Grain size effects on the compressibility and yield strength of copper

Abstract

A comparative investigation on mechanical properties of micro- and nano-sized polycrystalline copper (Cu) under high pressure and temperature (high P–T) up to 9.1GPa and 1150K has been conducted in a single experimental run using in-situ synchrotron X-ray diffraction integrated with the high pressure technique. We derived the bulk moduli for both samples from the least-squares fitting of measured pressure-volume (P–V) data by a second-order Birch–Murnaghan equation of state (EOS).

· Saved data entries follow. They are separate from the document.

First-principles data

Formula; Space group; Case; Method; Result
FeRuPt4Ni4; P4mm; -0.75% biaxial strain in the (110) plane; r²SCAN; magnetization M 0.77 μB/atom
Li4CrFe3O8; P2/m; -2.4% biaxial strain in the (001) plane; r²SCAN; magnetization M 1.12 μB/atom
TiBr2I2; No. 65; +1.8% shear strain between [001] and [100]; HSE06+D3; "calculated min. direct gap 1.284 eV; mh* (harmonic average over directions) 1.507 m0; E(ε) − E(0) 0.101 meV per atom; τ 0.054 GPa"
NbWSe2Te2; No. 156; +1% biaxial strain in the (0001) plane, other dimensions held; r2SCAN+rVV10; calculated band-gap energy 0.00 eV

Computed values

We ran LAK on L1₂-ordered Pt3Ag and found that its calculated VBM–CBM gap is 0.00 eV.

When AlBNAs (space group R3m) is calculated with PET-OMat-S (machine-learned potential), the stiffness matrix element C44 is 67.75 GPa, the ν (Hill average) is 0.223, the polycrystalline longitudinal sound velocity is 8.090 km s⁻¹, the aggregate shear-wave velocity VS is 4.830 km s⁻¹ and the elastic-constant Debye temperature TD is 682.5 K.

* cubic PbPtTi$_{6}$ (F4$_{1}$32, No. 210): DFT (r2SCAN) energy of formation -0.45 eV/atom
* tetragonal BiNdOS$_{2}$ (P4/nmm, No. 129): HSE06+D3 (remark: 4f levels left out) calculated band gap 1.11 eV
* tetragonal GeN$_{4}$SiZn$_{2}$(112) surface (I$\bar{4}$, No. 82): DFT (r2SCAN) (remark: may be polar) surface energy 2.71 J/m2
* LiCu3S8 (R-3): DFT (r2SCAN) net moment 0.00 μB/atom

C₆H₉N₅Pd in P1̄, P = 2 GPa; r²SCAN+D3(BJ); calculated VBM–CBM gap 3.23 eV
K2NiH4 in I4/mmm; PET-OMat-S (machine-learned potential); lowest zone-centre optic mode frequency (negative when imaginary) 98.88 1/cm
alpha-Si₃N₄ in P31c, [0001]–[112̄0] shear strain: +1.8%; r2SCAN (remark: doubtful); orientationally averaged effective hole mass (harmonic average) 1.365 m0
SrHSeBr in P63mc; AM05; orientationally averaged effective hole mass (harmonic average) 1.334 m0; isotropic shear modulus μ (Hill approximation) 4.22 GPa; Young's modulus (Voigt–Reuss–Hill average) 11.79 GPa; elastic stiffness coefficient c11 25.87 GPa; elastic stiffness coefficient c12 23.02 GPa
Ta2Ag9Ni in P4/mmm; r²SCAN+rVV10; net magnetic moment μ 0.36 μ_B/atom
C8H6BrN3O2 in P-1, -1.2% biaxial strain in the (001) plane; r²SCAN+rVV10; volume per atom 10.4 Å³/atom [experiment: unstrained C8H6BrN3O2 (P-1): volume = 11.27 Å³/atom (298 K, diffraction)]
HfFe₂O in Cmmm, moments aligned in the same direction; PBEsol; highest spin magnetic moment among all atomic sites 2.609 μ_B; electronic density of states near the Fermi level (within about 0.4 eV) 0.706 states/eV per atom; spin polarization ratio near the Fermi energy -32.03 %
NaMg5 in P6/mmm; SevenNet-l3i5 (machine-learned potential) (remark: without LO-TO splitting); top zone-centre optical mode 236 1/cm
AgPbOBr in P4/nmm, P = 2 GPa; DD-RSH-CAM; calculated VBM–CBM gap 2.07 eV
HgMg5Se4Te2 in P3m1; TM; enthalpy of formation -0.92 eV/atom
L12 Ni₃In, AFM, alternating (111) planes; TM (remark: doubtful: the run may have ended in a false, metastable or unconverged electronic or spin state); electronic density of states near the Fermi level (within about 0.4 eV) 1.206 states/eV per atom
ZrTiFe₂Ir₂Ga₂ in P4̄m2, P4̄m2 configuration, 100% heteroatomic pairs; PBEsol; volume per atom 13.8 Å³/atom
Mo₃VS₂Se₆ in Pm, +2.4% equibiaxial strain in (001); vdW-DF-C09; calculated VBM–CBM gap 0.00 eV
ZnSi₅ in Cmmm; HSE06; calculated VBM–CBM gap 0.00 eV
TiMnCoSn in F4̄3m; HISS; calculated VBM–CBM gap 1.25 eV
Nb₂Pt₂Se₅Te₃ in P3m1; rev-vdW-DF2; enthalpy of formation -0.48 eV/atom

The results reveal that in the present study grain sizes negligibly affect the compressibility of Cu. Furthermore, we investigated the deformation of samples under high P–T conditions. At high pressure and room temperature, both local/micro and bulk/macro yielding points are observed in the elastic stage of nano-sized Cu. By contrast, micro-sized Cu demonstrates only a bulk yielding point over its entire elastic regime. At high temperature and fixed pressure, both samples exhibit stress relaxation, grain growth, and finally reach an identical status. Based on the peak-width analysis of diffraction profiles and subsequent graphic derivation, the yield strengths are determined to be 0.17±0.05GPa and 0.75±0.07GPa for micro- and nano-sized grains, respectively, which indicates a substantial enhancement of yield strength in Cu by nanocrystals.